**Task to complete:** Could you set down exactly the lines of the data below, starting at the one that holds "bimolecular gas-phase exchange" and ending at the one that holds "gaseous (CF3)2CO, name: hexafluoroacetone", both included, and only those?

**Data in this exercise:**
-- -- --
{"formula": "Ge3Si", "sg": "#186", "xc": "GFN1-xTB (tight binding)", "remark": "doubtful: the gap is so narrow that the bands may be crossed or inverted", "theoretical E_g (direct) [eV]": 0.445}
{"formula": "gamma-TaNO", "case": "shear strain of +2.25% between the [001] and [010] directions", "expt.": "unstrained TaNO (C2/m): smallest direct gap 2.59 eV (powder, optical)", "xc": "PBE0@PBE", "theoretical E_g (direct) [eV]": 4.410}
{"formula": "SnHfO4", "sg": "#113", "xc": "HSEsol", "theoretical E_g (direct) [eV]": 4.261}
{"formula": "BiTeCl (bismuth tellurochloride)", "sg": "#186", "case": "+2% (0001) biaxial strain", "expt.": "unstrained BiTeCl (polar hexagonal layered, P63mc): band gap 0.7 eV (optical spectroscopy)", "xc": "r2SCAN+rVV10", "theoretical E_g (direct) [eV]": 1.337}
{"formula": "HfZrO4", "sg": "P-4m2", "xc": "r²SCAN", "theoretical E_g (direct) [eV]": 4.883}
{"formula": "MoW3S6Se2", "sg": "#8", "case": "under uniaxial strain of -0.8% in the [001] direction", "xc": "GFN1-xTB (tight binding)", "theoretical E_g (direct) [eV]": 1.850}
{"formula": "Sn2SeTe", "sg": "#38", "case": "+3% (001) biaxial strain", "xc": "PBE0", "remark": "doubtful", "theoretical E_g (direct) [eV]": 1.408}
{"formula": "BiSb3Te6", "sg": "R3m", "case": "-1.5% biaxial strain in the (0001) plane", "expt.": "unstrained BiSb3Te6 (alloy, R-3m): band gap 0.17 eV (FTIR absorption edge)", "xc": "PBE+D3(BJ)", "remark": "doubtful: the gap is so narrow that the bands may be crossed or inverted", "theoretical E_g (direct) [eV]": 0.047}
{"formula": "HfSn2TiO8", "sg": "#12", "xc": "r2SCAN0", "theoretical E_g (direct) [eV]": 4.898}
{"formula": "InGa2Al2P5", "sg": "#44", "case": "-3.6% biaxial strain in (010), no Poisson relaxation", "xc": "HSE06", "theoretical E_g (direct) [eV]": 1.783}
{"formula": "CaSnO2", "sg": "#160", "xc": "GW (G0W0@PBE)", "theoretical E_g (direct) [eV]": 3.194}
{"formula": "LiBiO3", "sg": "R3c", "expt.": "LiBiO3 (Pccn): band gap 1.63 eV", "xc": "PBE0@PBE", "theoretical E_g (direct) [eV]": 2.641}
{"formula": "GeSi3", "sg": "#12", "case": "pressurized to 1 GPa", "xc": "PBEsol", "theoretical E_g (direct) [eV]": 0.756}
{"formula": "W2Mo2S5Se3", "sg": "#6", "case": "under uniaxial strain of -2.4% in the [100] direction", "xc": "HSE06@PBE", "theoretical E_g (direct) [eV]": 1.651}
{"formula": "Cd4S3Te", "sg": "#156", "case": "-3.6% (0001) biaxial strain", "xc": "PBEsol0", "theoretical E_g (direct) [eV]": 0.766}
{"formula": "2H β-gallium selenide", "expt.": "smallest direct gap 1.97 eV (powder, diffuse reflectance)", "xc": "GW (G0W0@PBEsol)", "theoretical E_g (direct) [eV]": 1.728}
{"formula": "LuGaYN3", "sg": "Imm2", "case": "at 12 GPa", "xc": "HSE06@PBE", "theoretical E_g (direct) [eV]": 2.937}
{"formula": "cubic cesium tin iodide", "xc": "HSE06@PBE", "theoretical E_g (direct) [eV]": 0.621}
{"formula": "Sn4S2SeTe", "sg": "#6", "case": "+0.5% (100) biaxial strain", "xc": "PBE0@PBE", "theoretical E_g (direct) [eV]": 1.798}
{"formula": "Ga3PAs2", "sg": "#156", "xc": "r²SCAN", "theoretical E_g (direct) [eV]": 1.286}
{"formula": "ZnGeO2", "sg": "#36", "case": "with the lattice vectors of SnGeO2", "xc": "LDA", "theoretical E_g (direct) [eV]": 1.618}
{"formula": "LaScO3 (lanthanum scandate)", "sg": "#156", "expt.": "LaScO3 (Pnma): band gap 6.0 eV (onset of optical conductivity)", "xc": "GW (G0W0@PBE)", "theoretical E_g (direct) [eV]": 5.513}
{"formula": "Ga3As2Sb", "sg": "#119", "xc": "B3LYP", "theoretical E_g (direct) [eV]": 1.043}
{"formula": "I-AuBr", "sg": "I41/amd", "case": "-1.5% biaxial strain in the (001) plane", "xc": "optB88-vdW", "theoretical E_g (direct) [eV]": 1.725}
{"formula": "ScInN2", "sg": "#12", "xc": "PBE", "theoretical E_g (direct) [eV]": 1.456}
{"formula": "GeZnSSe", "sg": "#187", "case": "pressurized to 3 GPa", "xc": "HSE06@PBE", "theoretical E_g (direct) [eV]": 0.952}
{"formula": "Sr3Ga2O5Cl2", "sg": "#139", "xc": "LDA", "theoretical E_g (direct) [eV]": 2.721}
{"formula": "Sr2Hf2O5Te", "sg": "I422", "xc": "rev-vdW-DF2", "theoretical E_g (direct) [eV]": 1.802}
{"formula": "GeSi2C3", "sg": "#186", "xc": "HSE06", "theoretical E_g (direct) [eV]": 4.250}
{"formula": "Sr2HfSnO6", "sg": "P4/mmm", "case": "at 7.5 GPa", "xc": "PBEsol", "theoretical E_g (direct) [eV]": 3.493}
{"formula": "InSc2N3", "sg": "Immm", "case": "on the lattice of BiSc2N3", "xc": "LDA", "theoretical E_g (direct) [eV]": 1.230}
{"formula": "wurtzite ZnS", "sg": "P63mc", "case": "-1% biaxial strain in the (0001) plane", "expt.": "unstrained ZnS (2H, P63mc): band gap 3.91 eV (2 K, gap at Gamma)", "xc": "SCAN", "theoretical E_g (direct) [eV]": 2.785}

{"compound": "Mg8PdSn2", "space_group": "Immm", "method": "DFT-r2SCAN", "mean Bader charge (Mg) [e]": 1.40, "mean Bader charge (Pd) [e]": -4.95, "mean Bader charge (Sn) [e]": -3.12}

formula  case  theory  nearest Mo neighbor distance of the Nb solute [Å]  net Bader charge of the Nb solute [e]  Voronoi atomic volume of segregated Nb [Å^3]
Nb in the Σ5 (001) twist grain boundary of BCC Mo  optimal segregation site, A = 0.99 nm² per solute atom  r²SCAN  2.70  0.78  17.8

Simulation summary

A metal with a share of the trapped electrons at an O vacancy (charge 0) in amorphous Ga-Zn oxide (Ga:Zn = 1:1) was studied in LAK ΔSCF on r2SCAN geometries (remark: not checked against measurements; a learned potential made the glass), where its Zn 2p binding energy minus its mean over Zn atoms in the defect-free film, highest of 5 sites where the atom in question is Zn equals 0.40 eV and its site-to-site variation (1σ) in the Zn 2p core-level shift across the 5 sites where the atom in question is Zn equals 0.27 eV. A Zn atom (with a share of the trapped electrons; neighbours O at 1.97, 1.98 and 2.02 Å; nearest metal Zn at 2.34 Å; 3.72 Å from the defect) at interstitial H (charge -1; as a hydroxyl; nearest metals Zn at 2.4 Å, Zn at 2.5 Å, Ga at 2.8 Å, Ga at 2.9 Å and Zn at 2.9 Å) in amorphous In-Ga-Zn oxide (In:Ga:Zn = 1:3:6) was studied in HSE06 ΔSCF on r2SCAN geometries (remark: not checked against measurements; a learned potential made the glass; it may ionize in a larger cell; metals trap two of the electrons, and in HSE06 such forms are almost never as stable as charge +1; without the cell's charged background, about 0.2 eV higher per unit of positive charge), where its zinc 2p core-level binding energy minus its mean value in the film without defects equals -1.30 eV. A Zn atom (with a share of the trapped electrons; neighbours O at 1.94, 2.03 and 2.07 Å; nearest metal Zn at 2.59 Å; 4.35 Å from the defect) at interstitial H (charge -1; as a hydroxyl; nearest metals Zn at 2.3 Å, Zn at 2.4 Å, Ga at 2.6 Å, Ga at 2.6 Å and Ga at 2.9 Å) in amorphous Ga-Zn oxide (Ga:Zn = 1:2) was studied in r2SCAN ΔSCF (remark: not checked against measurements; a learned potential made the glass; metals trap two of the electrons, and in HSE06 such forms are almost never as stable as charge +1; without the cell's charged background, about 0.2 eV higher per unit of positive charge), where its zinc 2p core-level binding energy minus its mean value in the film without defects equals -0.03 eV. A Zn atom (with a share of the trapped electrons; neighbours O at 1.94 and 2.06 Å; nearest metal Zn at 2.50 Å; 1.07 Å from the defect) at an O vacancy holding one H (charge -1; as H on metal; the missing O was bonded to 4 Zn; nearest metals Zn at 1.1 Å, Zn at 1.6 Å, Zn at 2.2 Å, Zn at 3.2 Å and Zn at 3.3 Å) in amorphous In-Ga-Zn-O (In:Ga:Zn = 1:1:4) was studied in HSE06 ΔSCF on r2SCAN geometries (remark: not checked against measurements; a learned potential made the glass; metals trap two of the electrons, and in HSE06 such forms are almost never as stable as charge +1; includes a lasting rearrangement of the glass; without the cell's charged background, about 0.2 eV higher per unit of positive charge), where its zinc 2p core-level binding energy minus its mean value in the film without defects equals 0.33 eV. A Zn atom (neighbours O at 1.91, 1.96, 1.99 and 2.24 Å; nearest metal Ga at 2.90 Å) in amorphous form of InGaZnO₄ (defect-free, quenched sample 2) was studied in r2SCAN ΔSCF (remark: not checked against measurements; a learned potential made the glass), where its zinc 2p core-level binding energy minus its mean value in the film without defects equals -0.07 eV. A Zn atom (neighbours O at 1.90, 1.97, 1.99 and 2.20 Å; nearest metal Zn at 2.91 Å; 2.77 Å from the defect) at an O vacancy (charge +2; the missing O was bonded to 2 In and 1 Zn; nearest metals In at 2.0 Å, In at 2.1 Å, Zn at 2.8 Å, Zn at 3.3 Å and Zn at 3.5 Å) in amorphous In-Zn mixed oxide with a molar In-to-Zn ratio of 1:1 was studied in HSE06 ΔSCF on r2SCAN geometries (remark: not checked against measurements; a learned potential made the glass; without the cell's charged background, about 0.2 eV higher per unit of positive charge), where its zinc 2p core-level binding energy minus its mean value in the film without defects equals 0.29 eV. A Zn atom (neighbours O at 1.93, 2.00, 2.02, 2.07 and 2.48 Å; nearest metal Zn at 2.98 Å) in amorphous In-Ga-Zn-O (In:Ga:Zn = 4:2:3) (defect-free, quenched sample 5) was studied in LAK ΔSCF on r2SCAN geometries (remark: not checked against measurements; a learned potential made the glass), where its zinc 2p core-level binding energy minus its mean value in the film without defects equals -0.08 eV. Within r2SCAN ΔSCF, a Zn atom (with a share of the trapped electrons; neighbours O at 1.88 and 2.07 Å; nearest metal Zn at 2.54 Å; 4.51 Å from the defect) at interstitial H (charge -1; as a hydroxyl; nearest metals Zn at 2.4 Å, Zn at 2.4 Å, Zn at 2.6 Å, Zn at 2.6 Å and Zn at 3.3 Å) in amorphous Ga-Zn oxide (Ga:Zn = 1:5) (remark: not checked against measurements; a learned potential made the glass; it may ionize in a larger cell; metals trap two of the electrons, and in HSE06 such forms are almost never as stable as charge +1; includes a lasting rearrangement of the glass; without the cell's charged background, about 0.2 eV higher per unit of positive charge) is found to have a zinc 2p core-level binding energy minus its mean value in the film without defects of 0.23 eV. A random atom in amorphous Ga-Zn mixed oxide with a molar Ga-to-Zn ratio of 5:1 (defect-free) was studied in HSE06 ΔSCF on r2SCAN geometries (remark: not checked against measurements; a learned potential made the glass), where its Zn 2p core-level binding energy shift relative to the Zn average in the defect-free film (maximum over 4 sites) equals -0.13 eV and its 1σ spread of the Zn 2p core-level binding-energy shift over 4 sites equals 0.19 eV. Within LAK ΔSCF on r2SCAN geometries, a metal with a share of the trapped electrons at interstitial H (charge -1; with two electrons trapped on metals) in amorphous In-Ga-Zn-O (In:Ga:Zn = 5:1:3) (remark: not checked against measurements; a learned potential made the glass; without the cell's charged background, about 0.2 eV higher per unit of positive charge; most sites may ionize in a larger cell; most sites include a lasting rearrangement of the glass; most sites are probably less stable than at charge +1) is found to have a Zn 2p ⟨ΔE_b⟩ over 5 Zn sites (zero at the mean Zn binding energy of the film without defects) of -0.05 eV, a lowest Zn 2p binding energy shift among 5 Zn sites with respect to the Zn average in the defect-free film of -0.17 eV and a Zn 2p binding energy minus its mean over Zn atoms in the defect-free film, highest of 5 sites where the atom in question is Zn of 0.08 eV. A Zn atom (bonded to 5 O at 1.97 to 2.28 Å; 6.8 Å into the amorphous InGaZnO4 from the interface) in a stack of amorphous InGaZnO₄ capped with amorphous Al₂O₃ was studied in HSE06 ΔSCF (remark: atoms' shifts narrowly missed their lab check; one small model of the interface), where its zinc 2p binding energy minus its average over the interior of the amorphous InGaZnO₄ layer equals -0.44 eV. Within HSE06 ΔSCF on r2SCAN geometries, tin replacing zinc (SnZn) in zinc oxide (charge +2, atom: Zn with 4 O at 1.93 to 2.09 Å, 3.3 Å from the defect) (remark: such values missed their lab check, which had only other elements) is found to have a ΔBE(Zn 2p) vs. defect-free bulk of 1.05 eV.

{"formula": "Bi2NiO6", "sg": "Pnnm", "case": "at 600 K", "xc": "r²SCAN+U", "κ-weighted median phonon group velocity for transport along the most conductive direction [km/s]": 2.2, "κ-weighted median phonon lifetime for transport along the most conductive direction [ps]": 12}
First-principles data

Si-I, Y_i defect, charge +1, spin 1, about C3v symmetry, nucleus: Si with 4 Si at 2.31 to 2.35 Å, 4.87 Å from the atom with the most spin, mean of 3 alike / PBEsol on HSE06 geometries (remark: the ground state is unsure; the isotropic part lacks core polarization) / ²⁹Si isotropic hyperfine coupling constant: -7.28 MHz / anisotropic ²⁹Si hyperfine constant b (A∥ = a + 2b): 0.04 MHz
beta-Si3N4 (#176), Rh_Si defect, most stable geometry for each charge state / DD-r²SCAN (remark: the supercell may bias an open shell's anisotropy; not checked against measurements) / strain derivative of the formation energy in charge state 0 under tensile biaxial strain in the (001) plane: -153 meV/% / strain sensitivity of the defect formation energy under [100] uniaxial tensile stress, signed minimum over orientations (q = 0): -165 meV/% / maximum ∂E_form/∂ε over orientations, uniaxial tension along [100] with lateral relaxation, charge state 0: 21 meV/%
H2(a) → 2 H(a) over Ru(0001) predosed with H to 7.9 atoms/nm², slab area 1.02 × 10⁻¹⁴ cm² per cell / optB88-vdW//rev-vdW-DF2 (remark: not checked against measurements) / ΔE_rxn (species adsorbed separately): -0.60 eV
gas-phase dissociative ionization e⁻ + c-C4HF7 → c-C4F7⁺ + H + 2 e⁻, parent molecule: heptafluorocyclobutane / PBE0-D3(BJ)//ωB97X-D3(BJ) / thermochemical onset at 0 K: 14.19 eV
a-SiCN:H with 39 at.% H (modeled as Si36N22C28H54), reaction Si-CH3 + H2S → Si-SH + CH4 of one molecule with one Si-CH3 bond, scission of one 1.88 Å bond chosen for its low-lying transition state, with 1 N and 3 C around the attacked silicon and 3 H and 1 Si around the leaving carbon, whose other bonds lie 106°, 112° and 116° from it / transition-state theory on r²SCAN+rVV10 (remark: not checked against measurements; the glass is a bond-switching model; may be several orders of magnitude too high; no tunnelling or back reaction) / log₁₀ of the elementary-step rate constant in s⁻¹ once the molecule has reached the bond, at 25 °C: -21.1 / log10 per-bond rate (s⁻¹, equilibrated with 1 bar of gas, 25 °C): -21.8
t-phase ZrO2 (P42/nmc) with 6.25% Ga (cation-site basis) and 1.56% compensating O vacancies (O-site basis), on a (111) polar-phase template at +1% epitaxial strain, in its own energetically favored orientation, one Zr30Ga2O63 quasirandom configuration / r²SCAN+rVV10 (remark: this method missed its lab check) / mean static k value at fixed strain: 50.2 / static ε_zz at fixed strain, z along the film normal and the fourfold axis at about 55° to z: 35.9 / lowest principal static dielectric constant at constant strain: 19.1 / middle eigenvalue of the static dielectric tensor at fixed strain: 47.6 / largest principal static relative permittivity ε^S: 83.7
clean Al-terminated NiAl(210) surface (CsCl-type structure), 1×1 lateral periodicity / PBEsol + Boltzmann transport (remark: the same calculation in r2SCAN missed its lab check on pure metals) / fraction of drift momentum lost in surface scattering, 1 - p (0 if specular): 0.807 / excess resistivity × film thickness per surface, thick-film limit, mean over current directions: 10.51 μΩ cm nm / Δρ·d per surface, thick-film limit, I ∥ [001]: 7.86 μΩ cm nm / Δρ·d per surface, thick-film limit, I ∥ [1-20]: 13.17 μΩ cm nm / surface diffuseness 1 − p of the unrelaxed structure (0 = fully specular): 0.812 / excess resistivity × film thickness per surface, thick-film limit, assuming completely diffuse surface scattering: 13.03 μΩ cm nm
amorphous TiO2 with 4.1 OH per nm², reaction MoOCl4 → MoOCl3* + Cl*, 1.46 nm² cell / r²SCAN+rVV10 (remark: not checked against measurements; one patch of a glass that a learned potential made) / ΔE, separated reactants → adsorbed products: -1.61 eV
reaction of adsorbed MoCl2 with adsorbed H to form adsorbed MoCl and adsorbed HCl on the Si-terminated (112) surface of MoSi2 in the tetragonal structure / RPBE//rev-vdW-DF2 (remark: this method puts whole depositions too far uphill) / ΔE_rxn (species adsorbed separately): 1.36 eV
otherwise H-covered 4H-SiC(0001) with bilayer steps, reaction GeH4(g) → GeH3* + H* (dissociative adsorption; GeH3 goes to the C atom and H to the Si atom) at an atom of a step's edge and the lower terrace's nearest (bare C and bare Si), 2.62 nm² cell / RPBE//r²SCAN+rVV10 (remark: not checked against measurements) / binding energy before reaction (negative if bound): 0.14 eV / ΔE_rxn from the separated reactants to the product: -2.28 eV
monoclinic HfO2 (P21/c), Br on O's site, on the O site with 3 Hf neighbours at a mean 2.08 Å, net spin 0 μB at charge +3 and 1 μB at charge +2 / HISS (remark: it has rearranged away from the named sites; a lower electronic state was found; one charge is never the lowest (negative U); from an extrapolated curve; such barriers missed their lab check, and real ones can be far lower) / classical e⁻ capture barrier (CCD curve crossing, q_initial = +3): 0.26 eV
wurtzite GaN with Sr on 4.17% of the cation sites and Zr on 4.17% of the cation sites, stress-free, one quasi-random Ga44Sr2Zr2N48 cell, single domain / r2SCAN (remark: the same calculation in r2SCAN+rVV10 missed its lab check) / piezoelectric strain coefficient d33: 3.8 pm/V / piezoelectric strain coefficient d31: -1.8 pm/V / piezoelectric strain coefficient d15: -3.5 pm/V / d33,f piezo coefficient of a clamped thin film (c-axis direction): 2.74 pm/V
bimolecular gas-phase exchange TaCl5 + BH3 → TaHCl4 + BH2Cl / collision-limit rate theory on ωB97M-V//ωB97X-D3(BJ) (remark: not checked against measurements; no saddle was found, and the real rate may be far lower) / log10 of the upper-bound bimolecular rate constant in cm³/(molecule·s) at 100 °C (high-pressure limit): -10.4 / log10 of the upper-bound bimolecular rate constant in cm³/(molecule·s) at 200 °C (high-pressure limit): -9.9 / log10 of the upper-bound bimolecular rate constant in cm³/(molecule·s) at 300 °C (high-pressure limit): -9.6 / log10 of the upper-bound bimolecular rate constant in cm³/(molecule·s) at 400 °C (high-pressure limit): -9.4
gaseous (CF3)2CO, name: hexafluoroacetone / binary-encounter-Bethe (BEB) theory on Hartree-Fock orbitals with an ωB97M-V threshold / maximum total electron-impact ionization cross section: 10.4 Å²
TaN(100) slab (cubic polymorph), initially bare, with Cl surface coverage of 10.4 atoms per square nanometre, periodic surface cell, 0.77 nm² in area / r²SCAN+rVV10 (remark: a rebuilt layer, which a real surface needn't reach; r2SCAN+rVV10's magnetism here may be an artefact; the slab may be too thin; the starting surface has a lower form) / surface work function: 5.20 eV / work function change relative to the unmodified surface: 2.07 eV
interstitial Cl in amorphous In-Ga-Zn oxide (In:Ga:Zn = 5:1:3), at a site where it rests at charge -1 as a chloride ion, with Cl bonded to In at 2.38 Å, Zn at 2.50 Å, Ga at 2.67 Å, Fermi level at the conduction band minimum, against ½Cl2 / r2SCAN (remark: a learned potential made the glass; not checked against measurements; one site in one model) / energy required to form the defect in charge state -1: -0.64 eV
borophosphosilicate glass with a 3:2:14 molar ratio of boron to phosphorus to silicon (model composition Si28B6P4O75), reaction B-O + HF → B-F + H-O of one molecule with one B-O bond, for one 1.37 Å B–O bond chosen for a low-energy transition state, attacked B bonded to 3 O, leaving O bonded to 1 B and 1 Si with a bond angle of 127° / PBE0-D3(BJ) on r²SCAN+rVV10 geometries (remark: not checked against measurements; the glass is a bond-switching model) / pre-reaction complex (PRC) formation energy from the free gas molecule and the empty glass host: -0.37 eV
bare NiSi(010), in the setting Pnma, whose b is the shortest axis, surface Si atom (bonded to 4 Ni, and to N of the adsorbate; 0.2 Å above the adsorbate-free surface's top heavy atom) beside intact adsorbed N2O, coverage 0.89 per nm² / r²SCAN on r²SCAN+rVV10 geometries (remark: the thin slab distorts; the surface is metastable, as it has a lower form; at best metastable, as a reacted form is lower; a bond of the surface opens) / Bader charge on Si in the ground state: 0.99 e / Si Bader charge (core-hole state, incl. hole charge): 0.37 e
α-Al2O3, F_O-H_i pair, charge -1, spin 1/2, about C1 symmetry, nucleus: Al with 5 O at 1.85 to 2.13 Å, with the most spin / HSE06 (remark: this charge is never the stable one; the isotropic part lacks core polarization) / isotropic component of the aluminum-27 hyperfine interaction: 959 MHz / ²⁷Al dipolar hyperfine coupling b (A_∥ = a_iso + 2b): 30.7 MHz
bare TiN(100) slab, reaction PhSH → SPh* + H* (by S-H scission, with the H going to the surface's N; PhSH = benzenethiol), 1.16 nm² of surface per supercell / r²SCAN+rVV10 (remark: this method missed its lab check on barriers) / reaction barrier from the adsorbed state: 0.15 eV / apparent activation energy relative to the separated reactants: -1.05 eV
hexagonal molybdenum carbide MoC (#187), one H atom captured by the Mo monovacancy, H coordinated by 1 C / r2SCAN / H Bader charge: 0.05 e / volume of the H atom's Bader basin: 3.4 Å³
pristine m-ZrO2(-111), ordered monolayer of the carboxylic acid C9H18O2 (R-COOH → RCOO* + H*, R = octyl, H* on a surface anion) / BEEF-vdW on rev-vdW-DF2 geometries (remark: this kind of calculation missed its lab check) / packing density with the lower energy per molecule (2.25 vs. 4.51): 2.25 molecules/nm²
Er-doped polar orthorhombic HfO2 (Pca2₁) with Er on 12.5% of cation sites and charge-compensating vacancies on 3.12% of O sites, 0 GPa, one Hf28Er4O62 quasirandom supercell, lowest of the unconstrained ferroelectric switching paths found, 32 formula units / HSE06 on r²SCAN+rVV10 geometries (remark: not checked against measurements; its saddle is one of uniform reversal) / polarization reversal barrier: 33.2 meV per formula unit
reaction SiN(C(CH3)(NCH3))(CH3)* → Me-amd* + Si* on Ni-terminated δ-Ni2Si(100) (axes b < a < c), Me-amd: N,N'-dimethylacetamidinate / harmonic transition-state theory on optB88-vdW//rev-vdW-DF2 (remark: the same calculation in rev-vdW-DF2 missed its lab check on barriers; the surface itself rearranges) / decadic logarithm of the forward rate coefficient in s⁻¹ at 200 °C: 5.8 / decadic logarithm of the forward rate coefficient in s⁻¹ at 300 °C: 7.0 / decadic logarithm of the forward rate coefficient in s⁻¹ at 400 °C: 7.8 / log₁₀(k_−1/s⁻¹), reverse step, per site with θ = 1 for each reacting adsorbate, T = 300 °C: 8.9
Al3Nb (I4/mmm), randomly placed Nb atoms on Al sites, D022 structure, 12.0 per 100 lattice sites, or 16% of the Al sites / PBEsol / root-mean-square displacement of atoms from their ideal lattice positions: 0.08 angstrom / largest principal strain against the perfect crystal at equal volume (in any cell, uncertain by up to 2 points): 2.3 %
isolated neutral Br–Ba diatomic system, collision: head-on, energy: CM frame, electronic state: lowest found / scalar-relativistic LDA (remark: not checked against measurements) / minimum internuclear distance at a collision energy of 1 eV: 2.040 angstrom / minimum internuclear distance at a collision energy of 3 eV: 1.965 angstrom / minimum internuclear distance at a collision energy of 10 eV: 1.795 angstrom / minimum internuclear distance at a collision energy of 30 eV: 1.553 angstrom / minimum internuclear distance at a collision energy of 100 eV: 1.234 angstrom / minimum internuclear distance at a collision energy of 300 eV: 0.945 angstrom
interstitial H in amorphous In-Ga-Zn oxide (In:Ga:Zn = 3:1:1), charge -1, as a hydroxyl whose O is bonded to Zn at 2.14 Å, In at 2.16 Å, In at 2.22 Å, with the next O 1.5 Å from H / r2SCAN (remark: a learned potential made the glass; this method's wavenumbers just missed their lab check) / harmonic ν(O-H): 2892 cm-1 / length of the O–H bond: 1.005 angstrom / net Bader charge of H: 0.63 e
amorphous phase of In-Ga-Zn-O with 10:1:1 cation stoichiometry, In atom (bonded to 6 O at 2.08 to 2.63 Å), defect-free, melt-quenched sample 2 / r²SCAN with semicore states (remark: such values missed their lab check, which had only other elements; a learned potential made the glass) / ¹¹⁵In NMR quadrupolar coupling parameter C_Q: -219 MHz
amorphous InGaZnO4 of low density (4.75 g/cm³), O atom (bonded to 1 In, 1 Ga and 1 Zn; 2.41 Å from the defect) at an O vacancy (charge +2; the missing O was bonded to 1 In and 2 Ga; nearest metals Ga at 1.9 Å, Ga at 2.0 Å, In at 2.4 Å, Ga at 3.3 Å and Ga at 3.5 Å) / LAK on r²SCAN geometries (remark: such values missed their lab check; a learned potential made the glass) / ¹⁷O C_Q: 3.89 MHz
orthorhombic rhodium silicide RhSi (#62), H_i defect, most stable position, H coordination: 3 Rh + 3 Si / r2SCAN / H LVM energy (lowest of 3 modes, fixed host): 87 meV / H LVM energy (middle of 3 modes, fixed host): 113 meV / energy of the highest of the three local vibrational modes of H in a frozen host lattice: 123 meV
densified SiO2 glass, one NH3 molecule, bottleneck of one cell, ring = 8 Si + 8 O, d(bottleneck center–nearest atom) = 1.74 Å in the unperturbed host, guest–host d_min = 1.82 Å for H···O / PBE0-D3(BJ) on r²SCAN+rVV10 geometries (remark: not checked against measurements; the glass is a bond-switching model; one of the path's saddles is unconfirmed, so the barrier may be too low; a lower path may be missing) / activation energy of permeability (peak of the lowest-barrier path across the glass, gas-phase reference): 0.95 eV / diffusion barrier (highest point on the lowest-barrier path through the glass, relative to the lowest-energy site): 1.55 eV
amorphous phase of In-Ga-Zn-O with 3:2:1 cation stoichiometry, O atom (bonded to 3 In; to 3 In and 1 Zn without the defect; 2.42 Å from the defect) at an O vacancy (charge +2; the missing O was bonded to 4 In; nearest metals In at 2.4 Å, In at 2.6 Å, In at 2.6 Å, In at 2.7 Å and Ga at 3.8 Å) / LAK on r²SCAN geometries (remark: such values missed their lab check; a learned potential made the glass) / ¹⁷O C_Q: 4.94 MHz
-- -- --
**Task answer:**
bimolecular gas-phase exchange TaCl5 + BH3 → TaHCl4 + BH2Cl / collision-limit rate theory on ωB97M-V//ωB97X-D3(BJ) (remark: not checked against measurements; no saddle was found, and the real rate may be far lower) / log10 of the upper-bound bimolecular rate constant in cm³/(molecule·s) at 100 °C (high-pressure limit): -10.4 / log10 of the upper-bound bimolecular rate constant in cm³/(molecule·s) at 200 °C (high-pressure limit): -9.9 / log10 of the upper-bound bimolecular rate constant in cm³/(molecule·s) at 300 °C (high-pressure limit): -9.6 / log10 of the upper-bound bimolecular rate constant in cm³/(molecule·s) at 400 °C (high-pressure limit): -9.4
gaseous (CF3)2CO, name: hexafluoroacetone / binary-encounter-Bethe (BEB) theory on Hartree-Fock orbitals with an ωB97M-V threshold / maximum total electron-impact ionization cross section: 10.4 Å²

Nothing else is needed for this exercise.